** Opening Excerpt block **
On January 16, 2018, Cona announced an asset disposition program. The response has been positive and to date we have closed two transactions. The first transaction was the previously announced sale of a minor property for proceeds of approximately $7.5 million. The second transaction was an asset exchange with a working interest partner. The asset exchange increased our working interest in the Cona operated Winter property to 100% from an average of 71% (based on December 31, 2017 2P reserves), in exchange for our interest in a non-operated asset. While neutral to current production, the consolidation of our interest across the Winter field provides additional drilling locations, gives Cona more control over the development program and increases production optimization opportunities.

Advisories

Unaudited Financial Information

Certain financial and operating information included in this news release for the quarter and year ended December 31, 2017, such as FD&A costs, F&D costs, recycle ratios, capital expenditures and operating netback are based on unaudited financial results for the year ended December 31, 2017.  These estimated amounts may change upon the completion of the audited financial statements for the year ended December 31, 2017 and those changes may be material.

BOE Conversion and Other Advisories

In this news release, natural gas has been converted to boe based on a conversion rate of six thousand cubic feet of natural gas to one barrel (6 mcf : 1 bbl), which represents an energy equivalency conversion method applicable at the burner tip and does not represent a value equivalency at the wellhead. While it is useful for comparative measures, it may not accurately reflect individual product values and may be misleading if used in isolation.

The estimates of reserves and future net revenue for individual properties may not reflect the same confidence level as estimates of reserves and future net revenue for all properties, due to the effects of aggregation.
** Closing Excerpt block **
Problem to work on :: In the news release, why does Cona consider consolidating its interest across the Winter field worthwhile even though the asset exchange is neutral to current production? Answer in one to three sentences.
** Opening Records supplied block **
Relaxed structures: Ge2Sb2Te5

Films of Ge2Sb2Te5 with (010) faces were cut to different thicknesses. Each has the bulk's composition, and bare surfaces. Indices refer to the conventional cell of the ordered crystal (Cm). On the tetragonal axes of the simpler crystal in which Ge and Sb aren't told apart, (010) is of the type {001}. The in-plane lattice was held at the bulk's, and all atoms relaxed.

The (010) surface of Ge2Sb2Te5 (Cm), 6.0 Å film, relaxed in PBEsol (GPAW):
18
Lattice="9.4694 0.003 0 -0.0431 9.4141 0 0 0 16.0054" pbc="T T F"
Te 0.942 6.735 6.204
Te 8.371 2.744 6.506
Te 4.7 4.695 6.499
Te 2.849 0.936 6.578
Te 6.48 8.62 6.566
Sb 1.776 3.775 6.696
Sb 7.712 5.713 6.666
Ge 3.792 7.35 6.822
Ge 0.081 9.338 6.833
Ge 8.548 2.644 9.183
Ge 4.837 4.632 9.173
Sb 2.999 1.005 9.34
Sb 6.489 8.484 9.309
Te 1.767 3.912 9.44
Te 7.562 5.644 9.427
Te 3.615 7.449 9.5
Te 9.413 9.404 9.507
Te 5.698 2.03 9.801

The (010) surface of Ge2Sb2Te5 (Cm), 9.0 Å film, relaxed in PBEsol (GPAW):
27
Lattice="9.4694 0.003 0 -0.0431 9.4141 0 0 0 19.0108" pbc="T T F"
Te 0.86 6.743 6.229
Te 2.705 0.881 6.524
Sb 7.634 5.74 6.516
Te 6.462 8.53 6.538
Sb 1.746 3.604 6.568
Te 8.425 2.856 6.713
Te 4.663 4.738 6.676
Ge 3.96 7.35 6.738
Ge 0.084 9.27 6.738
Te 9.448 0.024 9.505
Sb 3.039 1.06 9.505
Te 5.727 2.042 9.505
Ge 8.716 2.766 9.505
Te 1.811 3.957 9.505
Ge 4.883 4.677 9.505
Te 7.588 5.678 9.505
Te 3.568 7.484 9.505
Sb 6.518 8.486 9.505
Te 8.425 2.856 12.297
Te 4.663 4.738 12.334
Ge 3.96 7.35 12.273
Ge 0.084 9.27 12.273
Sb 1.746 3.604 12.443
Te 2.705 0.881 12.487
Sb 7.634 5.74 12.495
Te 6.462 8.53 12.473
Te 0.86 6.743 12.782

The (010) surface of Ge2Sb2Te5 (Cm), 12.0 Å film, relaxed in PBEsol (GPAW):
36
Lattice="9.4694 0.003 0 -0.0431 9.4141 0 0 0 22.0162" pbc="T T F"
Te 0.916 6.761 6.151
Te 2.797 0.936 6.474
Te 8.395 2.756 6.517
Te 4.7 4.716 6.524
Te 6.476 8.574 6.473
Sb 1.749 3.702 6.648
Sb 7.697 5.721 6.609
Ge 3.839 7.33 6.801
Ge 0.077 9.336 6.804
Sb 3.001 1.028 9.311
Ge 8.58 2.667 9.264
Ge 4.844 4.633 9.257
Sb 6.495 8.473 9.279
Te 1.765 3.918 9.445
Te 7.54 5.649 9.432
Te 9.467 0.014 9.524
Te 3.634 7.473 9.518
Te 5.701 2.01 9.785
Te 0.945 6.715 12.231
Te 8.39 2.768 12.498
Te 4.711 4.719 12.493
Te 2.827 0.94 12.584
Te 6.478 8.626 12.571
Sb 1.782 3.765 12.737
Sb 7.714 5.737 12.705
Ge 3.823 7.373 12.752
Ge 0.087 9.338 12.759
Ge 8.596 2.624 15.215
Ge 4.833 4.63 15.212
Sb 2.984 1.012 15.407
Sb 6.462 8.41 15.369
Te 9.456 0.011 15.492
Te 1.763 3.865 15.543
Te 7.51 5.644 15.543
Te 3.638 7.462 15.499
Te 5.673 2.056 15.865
** Closing Records supplied block **
** Opening Records supplied block **
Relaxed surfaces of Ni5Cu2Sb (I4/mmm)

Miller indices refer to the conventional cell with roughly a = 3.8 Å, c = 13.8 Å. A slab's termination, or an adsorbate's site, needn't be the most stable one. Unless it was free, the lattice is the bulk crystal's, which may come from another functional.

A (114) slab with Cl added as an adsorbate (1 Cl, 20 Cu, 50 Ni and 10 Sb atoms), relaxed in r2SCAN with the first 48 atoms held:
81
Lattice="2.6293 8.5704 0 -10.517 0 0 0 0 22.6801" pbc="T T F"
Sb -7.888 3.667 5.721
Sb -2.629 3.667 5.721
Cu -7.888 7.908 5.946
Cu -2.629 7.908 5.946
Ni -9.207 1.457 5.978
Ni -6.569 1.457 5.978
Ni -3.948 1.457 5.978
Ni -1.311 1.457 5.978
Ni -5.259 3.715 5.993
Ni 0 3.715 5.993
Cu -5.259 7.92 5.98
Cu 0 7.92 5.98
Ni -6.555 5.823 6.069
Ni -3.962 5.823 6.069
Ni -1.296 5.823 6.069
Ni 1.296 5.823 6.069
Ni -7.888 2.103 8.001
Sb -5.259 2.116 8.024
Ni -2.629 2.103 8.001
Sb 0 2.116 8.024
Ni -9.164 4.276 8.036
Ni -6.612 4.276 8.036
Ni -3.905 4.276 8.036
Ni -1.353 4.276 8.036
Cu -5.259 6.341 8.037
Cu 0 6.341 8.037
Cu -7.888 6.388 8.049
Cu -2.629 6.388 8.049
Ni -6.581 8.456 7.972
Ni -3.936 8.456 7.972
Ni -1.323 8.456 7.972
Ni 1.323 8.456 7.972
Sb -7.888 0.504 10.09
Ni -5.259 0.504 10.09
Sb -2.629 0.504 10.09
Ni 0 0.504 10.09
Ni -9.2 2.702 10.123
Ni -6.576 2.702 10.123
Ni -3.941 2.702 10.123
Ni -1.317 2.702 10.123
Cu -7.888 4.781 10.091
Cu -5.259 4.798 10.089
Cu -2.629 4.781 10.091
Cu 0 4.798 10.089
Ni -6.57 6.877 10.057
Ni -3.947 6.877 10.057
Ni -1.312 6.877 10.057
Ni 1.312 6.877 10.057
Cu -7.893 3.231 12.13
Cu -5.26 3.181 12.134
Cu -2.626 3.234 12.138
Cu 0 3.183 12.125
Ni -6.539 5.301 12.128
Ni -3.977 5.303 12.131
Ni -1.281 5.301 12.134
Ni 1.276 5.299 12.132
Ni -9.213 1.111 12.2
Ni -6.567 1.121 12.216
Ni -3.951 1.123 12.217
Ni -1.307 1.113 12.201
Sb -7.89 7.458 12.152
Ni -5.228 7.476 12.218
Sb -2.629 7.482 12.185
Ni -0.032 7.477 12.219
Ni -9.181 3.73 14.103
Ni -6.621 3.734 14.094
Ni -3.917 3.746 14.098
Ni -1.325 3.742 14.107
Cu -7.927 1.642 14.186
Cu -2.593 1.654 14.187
** Closing Records supplied block **
Exercise result :: Raising Cona's working interest in the Winter property to 100% from an average of 71% provides additional drilling locations. It also gives Cona more control over the development program and increases production optimization opportunities.